All session long, I believed that we would be able to reach an agreement on education funding that was closer to the Governor’s proposed increase of 2.45%. House Republicans had the additional resources necessary in our preliminary budget targets and were ready to achieve the Governor’s number.
In my newsletter last week, I talked about how Senate Democrat’s budget targets are over the state’s expenditure limitation. For that reason, they were unable to provide any additional resources above 2.25%. It’s unfortunate because I believe House Republicans would’ve been willing to do so. In the end, we determined that getting this new money to schools as quickly as possible was the priority.
A reliable level of funding is a key principle for House Republicans. During the Chet Culver era, legislative Democrats had a bad habit of overpromising and under delivering on their commitments. It was undependable spending practices that led to across-the-board cuts and underfunding education which pulled the rug out from under K-12 schools in the middle of the school year. This forced property taxpayers to pick up the tab when the state didn’t follow through on its promises.

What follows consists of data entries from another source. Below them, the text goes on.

DFT results

rev-vdW-DF2 gives the bond-breaking step MoO₂Cl₂* → MoO₂Cl* + Cl* on chlorine-precovered molybdenum (110), 8.0 Cl nm⁻² (surface cell area 1.12 nm²) (remark: the layer rearranges into a higher form than its reference, and a lower one may exist) a dTS(Mo-Cl), breaking bond of 3.08 Å, a magnitude of the TS imaginary frequency with the slab atoms held fixed of 68 cm⁻¹, a net Bader charge of the adsorbate at the transition state of -2.08 e and a zero-point energy correction to the forward activation energy of -0.02 eV.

compound & space group & functional & remark & formation energy per atom [eV atom⁻¹] & measured \\
\hline
Zr4CuPd3Al4 & P2/m & DFT (r2SCAN) & - & -0.7 & - \\
Cd$_{3}$HgSSeTe$_{2}$ & Amm2, no. 38 & PET-OMAD-S (machine-learned potential) & - & -0.4 & - \\
CaBr$_{2}$ & Fm-3m & LAK & - & -2.4 & CaBr2 (Pnnm): formation enthalpy = -680.4 kJ/mol (298 K) \\
La4CuAu2Ge & Pmm2 & TM & doubtful: it includes the strain energy of another functional's geometry & -0.6 & - \\
Ti$_{2}$N & P-3m1 & vdW-DF-cx & doubtful: it includes the strain energy of another functional's geometry & -1.5 & Ti2N (P42/mnm): formation enthalpy = -397.4 kJ/mol, or -1.373 eV/atom (handbook value quoted as experimental) \\
Ca$_{3}$BAsO$_{3}$ & P6$_{3}$/mmc & DFT-PBEsol & - & -2.4 & - \\
TaSc$_{2}$C$_{2}$ & C2/c & hybrid DFT (HSE06) & - & -0.8 & - \\
PtRu$_{3}$La$_{2}$ & R-3m & SevenNet-l3i5 (machine-learned potential) & - & -0.4 & - \\
Ga$_{3}$Ba$_{2}$Si & P-6m2 & r2SCAN+SOC & - & -0.6 & - \\
Zn$_{2}$Cd$_{2}$STe$_{3}$ & Pmm2 & DFT (r2SCAN) & - & -0.6 & - \\
NiHfGe & Pnma & rSCAN & doubtful: it includes the strain energy of another functional's geometry & -0.8 & - \\
SnNi$_{6}$Nb & P4/mmm & PET-OMat-S (machine-learned potential) & - & -0.2 & - \\
InMgCaNaBr$_{6}$ & R3 & DFT (r2SCAN) & - & -1.8 & - \\
indium gallium aluminum phosphide In$_{2}$GaAlP$_{4}$ & R3m & DFT-PBEsol & - & -0.3 & - \\
Zr$_{2}$Hf$_{2}$S$_{5}$Te$_{3}$ & Pm & HSE06+D3(BJ) & - & -1.5 & - \\
WMoC2 & Amm2 & PET-OMat-S (machine-learned potential) & - & -0.2 & - \\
Computed values

At the PET-MAD-S 1.6+D3(BJ) (machine-learned potential) level, Sb2BiPTe2Se4 (Cm, no. 8) shows a cell volume per atom of 28.8 Å³/atom.

At the DFT (r2SCAN) level, ordered Cs0.5Rb0.5LiZnO2 (C222, no. 21) shows a cell volume per atom of 14.6 Å³/atom.

According to HISS, SnTaSe2 (P-6m2, no. 187) has a cell volume per atom of 23.1 Å³/atom.

At the PET-MAD-S 1.6 (machine-learned potential) level, wurtzite GaAs (P63mc) shows a cell volume per atom of 22.8 Å³/atom. In the lab, GaAs (F-43m) shows a volume of 22.59 Å³/atom (diffraction).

First-principles data

zirconium zinc arsenide ZrZnAs$_{2}$ (space group No. 156), (01-13)-oriented surface; r²SCAN; surface energy 0.71 J/m2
Computed values

formula; space group; case; experiment; functional; remark; result
monoclinic ordered Ti0.5Zr0.5S1.5Se0.5; Cm; -; -; r2SCAN+D3(BJ); -; hole effective mass (harmonic mean over directions) 0.271 m_e
tetragonal Mg2NSnY; P4/mmm; -; -; PET-OMat-S (machine-learned potential); -; average volume per atom 18.8 A^3/atom
cubic AuGaHgY; F-43m; at the lattice parameters of MgYAuGa; -; r²SCAN; -; "avg. NN distance r_NN 2.979 Å; average Hg-site bond length (8 nearest neighbors) 2.979 Å"
delta-YH2; Fm-3m; -; -; LDA; -; density of states within about 0.4 eV of the Fermi energy 0.225 states/eV per atom
C15 MgZn2; -; -; MgZn2 (P63/mmc): volume 16.23 Å³/atom (diffraction); r2SCAN+SOC; -; average volume per atom 16.0 A^3/atom
SnSi2; I-4m2; at 6 GPa; -; r²SCAN; -; "frequency of the lowest Γ-point optical mode (negative values denote imaginary frequencies) 62.36 cm-1; lattice thermal conductivity (κ_xx + κ_yy + κ_zz)/3 at 300 K 47.51 W/m·K; phonon thermal conductivity perpendicular to the c-axis at 300 K 53.22 W/m·K; isotopically pure lattice thermal conductivity κ_pure at 300 K, averaged over x, y and z 52.90 W/m·K"
rhombohedral ordered ScP0.5As0.5; R-3m; -; -; PBEsol; -; incompressibility 98 GPa
orthorhombic IrV; Pmma; at the lattice parameters of CrIr; -; vdW-DF3-opt1; -; "density of states within about 0.2 eV of the Fermi energy 1.228 states/eV per atom; avg. Fermi velocity v_F 3.051 10⁵ m/s"
KSr2O6I; R-3; -; -; PBEsol; without LO-TO splitting; highest-frequency Γ mode without LO–TO splitting 696 cm-1
chalcopyrite copper gallium ditelluride; -; -; linear thermal expansion coefficient 6.9 10⁻⁶/K; r²SCAN; doubtful: the differences between the cells may be largely numerical noise or rounding; directionally averaged linear coefficient of thermal expansion (CTE) at 300 K 9.261 ppm/K
monoclinic ordered In0.25Ga0.75P; Pm; -; -; r²SCAN; -; frequency of the lowest Γ-point optical mode (negative values denote imaginary frequencies) 62.04 cm-1
monoclinic ordered In0.5Al0.25Ga0.25Se; C2; -; -; GAM; doubtful: it relaxed to a cell whose proportions differ from the given one's by over 8%; ω_max(Γ) of the simulation cell 339.6 cm-1
tetragonal In2Pd; I4/mcm; -; -; r²SCAN; -; average volume per atom 20.5 A^3/atom
CdI2-type vanadium(II) iodide; -; -; -; HSE06+D3; without LO-TO splitting; highest-frequency Γ mode without LO–TO splitting 212 cm-1
PtPd4Bi; C2/m; -; -; BEEF-vdW; -; average volume per atom 17.4 A^3/atom
Al4BNP4; R3m; -; -; r²SCAN; -; E_f -0.55 eV atom⁻¹
MoV2S6; R-3; +1.6% uniaxial strain along [11-20]; -; rVV10; -; average volume per atom 18.0 A^3/atom
cubic CuRhRuTa; F-43m; -; -; r²SCAN; -; "volumetric mass density 13.12 g/cm³; avg. NN distance r_NN 2.641 Å; lattice parameter a 6.100 Å; average Ru-site bond length (8 nearest neighbors) 2.641 Å"
hexagonal GaLaPd; P-6m2; -; -; PBEsol; -; average volume per atom 22.0 A^3/atom
RbCdClBr2; P21/m; -0.75% biaxial strain in the (001) plane; -; LDA; -; average volume per atom 29.4 A^3/atom
chalcopyrite ZnGeAs2; I-42d; +2.4% biaxial strain in the (001) plane; unstrained ZnGeAs2 (chalcopyrite, I-42d): band gap 1.15 eV (300 K); HSE06; -; "calculated smallest direct gap 0.700 eV; energy relative to the unstrained structure 8.640 meV/atom; average in-plane normal stress (+ tensile, − compressive) 2.450 GPa"
trigonal Cd2HgSSe2; P3m1; -; -; MACE-MPA-0 (machine-learned potential); -; frequency of the lowest Γ-point optical mode (negative values denote imaginary frequencies) -70.47 cm-1
monoclinic AlLaSe2; P2_1; -; -; r²SCAN; -; "volumetric mass density 5.335 g/cm³; avg. NN distance r_NN 2.637 Å; lattice parameter a 4.288 Å; unit-cell edge length b 6.774 Å; unit-cell edge length c 7.222 Å; cell angle beta (conventional cell) 106.1 degrees"
tetragonal CuNiY2; P4/mmm; -; -; HSE12; -; calculated band gap 0.00 eV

Since Republicans have held the majority in the Iowa House over the last six years, ongoing education spending has increased by $660 million. House Republicans have also provided additional resources totaling $106 million for other purposes including the final phase of the Teacher Leadership program. In addition, the number of teachers in Iowa classrooms has grown steadily each year, totaling 809 since Republicans have been in the majority. Most importantly, we’ve been able to follow through on our commitments. Each year that we have been in the majority, we’ve funded a responsible increase that schools can depend on.
I’m proud of the support that we’ve been able to provide to Iowa’s schools and I believe Iowans should be as well.